I think I would treat it essentially like a time series forecasting but how would I formulate the "physics loss"?

Hi, first of all congratulations for the very nice work, the blog-post and the code, I enjoyed them very much!
Not a real issue here, just wanted to share what I found playing around with the code and I think could be interesting.

So basically I restricted the range of x_physiscs , i.e. the range where the physics loss is evaluated, to a smaller interval (e.g. [0,0.6] to see whether the network was able to generalize beyond training data.
Here is what I get:

So in my understanding the network is not learning the solution of the differential equation, but only a polynomial approximation which fits the training data only in a specific range. Thus if you would like to use the network to make predictions, you have to make sure that the training data points for the physics loss do cover the range you would like to predict.

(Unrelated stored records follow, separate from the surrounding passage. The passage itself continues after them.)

Computed values

| formula | symmetry | case | method | remark | result |
|---|---|---|---|---|---|
| Ta3IrRh2 | P4/mmm, tetragonal | - | r²SCAN-L | - | density of states N(E) averaged over approximately EF ± 0.4 eV 0.771 states/eV per atom |
| Ga4Te2SeS | - | neutral Ga vacancy (site 5 of 8) in a sheet, 32-atom cell, from the pure elements | HSE06 | doubtful: it includes the strain energy of another functional's geometry | formation energy E_f 2.69 eV |
| FeAl6 | Cmcm | Ga substituting for Al (site 2 of 3), 1 in 24 | PET-OMat-S (machine-learned potential) | - | substitution energy E_sub 0.16 eV |
| RuRhNi2Al4 | P4/mmm | - | WC | - | density of states N(E) averaged over approximately EF ± 0.4 eV 0.445 states/eV per atom |
| SrSnF6 | R-3 | neutral F vacancy, 32-atom cell | HSE06 | doubtful: differences from other cells or methods may come from unequal k-meshes, smearings or other settings | largest single-site spin moment (m_max) 0.167 Bohr magnetons |
| SnZnSe2 | P63mc | - | SevenNet-l3i5+D3(BJ) (machine-learned potential) | without LO-TO splitting | highest Γ-point phonon frequency 240 cm-1 |
| Ca5Zn4Ga | P4/mmm, tetragonal | - | PBEsol | - | volume per atom 23.6 Å^3/atom |
| MgSc2Zn | P4/mmm, tetragonal | - | r²SCAN | - | volume per atom 20.9 Å^3/atom |
| BaSr2Pd2 | Cmc21 | - | r²SCAN+D3(BJ)-ATM | - | heat of formation -0.49 eV per atom |
| Y3Ag3Si2Ge | P-62m, hexagonal | (10-10) facet, thickness t = 12.1 Å | PBEsol | - | surface energy 1.66 J/m2 |
| Ba3Ca | P-6m2, hexagonal | (11-20) facet, thickness t = 8.4 Å | r²SCAN | doubtful: a label or description may not fit the structure that was computed | surface energy 0.33 J/m2 |
| Ca3Au2Zn9 | C2/m | neutral Zn vacancy (9-fold site), 28-atom cell, from the pure elements | PBEsol | - | formation energy E_f 0.83 eV |
| Mg5NiRh5P | P1, triclinic | two widely spaced dopants | mBEEF | doubtful: it includes the strain energy of another functional's geometry | binding energy Eb of the defect pair (negative for attraction) 0.114 eV |
| Ba3Se2Po | P-3m1, trigonal | neutral H in an interstitial position (H_i), cell size N_atoms = 24 | r²SCAN+D4 | doubtful: differences from other cells or methods may come from unequal k-meshes, smearings or other settings | largest single-site spin moment (m_max) 0.415 Bohr magnetons |
| PoHgSe2 | C2/m, monoclinic | atomically thin sheet, 4 ML | MGGAC | - | effective mass of electrons 0.30 m_0 |
| Rb4HCl2Br | P2/m, monoclinic | neutral missing Cl atom (v_Cl) (site 1 of 2), 32-atom cell, μi = μi(pure element) | PET-OMat-S (machine-learned potential) | - | formation energy E_f 4.56 eV |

This raises another possible issue, i.e. describing many oscillations of the system may require very high order polynomials and this could go beyond the expressive power of the NN. In the spirit of "physics informed networks" maybe some priors on the solutions could be used to engineer a network which indeed has the capability of parameterize the exact solution, such as periodic activation functions, to mention one.

Best,

P.

Hello and great contribution!

I'm want to make sure of how to expand the current example to 2D instead of 1D (even further 2D + 1D for time). I assume that in the code, I need to change:

1. The network input
2. The xphysics structure
3. The gradients equations

It does seem to be straightforward as I have faced errors when doing this. A 2D example would be hugely helpful.

Thanks!

Hello, your work is very impressive and I learned a lot from it, thank you!
Here I have one question about loss2. I noticed that the loss2 is mutiply by 1e-4, I can understand you want to make the training faster, but may I ask why you choose this number and do you have any experience and this figure?
Another question is about the initial conditions, you didn't show them explicit in the code, does it means we do not need to think about these conditions when we use PINN for ODEs?

Hello Ben,

For the given differential equation, what if we do not have the analytical solution...
Then we do not have those data points (x_data, y_data) by which we have got loss_1, and if we train our model only by physics-based loss "loss_2", we won't get accurate results.
In Raissi et. al. paper on PINNs, they have taken the loss_1 term corresponding to the boundary and initial conditions.
So can we get an accurate result for the given differential equation(1 SDOF) if we incorporate the two initial conditions given in the question in the loss
and not the data points we have taken from the analytical solution of the differential equation?